#### [Task instructions]
Go over the data and copy out each line with "spin" in it.

#### [Data under study]
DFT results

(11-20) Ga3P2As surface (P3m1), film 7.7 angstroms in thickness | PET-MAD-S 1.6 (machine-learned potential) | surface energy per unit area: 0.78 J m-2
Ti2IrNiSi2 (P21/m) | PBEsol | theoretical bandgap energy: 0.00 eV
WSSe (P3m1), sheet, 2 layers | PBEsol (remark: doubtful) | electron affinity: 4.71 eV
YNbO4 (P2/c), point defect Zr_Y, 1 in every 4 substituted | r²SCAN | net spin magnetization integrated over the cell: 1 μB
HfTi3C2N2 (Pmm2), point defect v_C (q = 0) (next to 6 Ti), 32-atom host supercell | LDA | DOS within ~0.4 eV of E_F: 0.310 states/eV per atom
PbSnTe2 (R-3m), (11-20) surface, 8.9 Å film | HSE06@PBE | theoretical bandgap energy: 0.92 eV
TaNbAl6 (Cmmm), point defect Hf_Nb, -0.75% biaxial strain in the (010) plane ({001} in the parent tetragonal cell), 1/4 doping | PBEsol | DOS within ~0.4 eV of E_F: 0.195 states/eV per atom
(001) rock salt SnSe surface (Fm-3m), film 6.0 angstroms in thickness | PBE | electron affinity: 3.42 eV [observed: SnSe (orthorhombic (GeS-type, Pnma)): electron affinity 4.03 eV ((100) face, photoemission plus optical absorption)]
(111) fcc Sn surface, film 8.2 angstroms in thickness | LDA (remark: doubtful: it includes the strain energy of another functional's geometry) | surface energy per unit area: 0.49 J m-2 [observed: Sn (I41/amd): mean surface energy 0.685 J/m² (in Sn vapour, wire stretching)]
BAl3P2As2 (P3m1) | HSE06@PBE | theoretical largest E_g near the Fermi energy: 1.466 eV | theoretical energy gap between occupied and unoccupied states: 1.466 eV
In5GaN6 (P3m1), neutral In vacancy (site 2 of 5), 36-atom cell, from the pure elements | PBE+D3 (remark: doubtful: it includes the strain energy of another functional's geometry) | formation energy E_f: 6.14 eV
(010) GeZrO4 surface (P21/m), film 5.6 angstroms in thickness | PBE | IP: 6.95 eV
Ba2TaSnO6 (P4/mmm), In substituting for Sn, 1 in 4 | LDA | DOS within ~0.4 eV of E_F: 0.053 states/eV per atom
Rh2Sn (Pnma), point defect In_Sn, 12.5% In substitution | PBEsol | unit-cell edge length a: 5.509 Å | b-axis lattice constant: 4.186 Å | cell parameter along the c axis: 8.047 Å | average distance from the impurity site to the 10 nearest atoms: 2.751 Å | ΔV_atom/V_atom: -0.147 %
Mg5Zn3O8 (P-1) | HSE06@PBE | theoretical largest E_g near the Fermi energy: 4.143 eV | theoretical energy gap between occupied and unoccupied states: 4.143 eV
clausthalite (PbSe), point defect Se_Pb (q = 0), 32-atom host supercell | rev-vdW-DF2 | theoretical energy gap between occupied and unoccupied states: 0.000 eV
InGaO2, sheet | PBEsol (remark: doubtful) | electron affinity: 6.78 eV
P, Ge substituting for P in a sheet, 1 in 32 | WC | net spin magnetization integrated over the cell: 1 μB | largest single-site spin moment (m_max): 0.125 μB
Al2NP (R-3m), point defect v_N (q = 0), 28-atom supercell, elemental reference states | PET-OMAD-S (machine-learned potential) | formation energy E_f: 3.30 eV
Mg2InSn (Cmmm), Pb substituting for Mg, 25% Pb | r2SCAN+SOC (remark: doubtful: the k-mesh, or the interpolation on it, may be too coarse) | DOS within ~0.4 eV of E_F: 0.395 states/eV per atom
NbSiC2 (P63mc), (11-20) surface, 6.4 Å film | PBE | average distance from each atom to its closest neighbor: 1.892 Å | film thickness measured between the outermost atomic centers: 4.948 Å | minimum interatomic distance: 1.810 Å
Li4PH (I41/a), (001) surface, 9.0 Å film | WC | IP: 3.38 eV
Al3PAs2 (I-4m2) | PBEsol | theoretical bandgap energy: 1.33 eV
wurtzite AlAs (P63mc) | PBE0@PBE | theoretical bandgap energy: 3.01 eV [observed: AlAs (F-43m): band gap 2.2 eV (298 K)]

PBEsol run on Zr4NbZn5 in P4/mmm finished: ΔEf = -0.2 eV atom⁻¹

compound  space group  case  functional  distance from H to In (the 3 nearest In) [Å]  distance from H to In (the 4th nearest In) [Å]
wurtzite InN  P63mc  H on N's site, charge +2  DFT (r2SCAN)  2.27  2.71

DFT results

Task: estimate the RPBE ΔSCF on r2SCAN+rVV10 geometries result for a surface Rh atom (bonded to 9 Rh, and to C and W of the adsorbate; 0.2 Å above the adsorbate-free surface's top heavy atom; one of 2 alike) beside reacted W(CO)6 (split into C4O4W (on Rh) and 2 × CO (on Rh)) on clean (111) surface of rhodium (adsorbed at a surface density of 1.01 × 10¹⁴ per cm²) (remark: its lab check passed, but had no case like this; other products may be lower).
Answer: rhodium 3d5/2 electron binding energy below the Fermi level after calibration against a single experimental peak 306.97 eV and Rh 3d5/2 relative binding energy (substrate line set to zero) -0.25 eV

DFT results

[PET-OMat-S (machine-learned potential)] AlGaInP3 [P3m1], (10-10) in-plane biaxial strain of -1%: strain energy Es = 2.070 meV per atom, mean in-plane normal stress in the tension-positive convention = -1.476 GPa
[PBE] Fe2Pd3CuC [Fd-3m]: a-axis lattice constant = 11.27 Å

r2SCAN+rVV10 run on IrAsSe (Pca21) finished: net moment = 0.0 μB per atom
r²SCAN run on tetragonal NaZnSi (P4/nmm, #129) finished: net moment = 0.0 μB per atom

#### [Answer section]
YNbO4 (P2/c), point defect Zr_Y, 1 in every 4 substituted | r²SCAN | net spin magnetization integrated over the cell: 1 μB
P, Ge substituting for P in a sheet, 1 in 32 | WC | net spin magnetization integrated over the cell: 1 μB | largest single-site spin moment (m_max): 0.125 μB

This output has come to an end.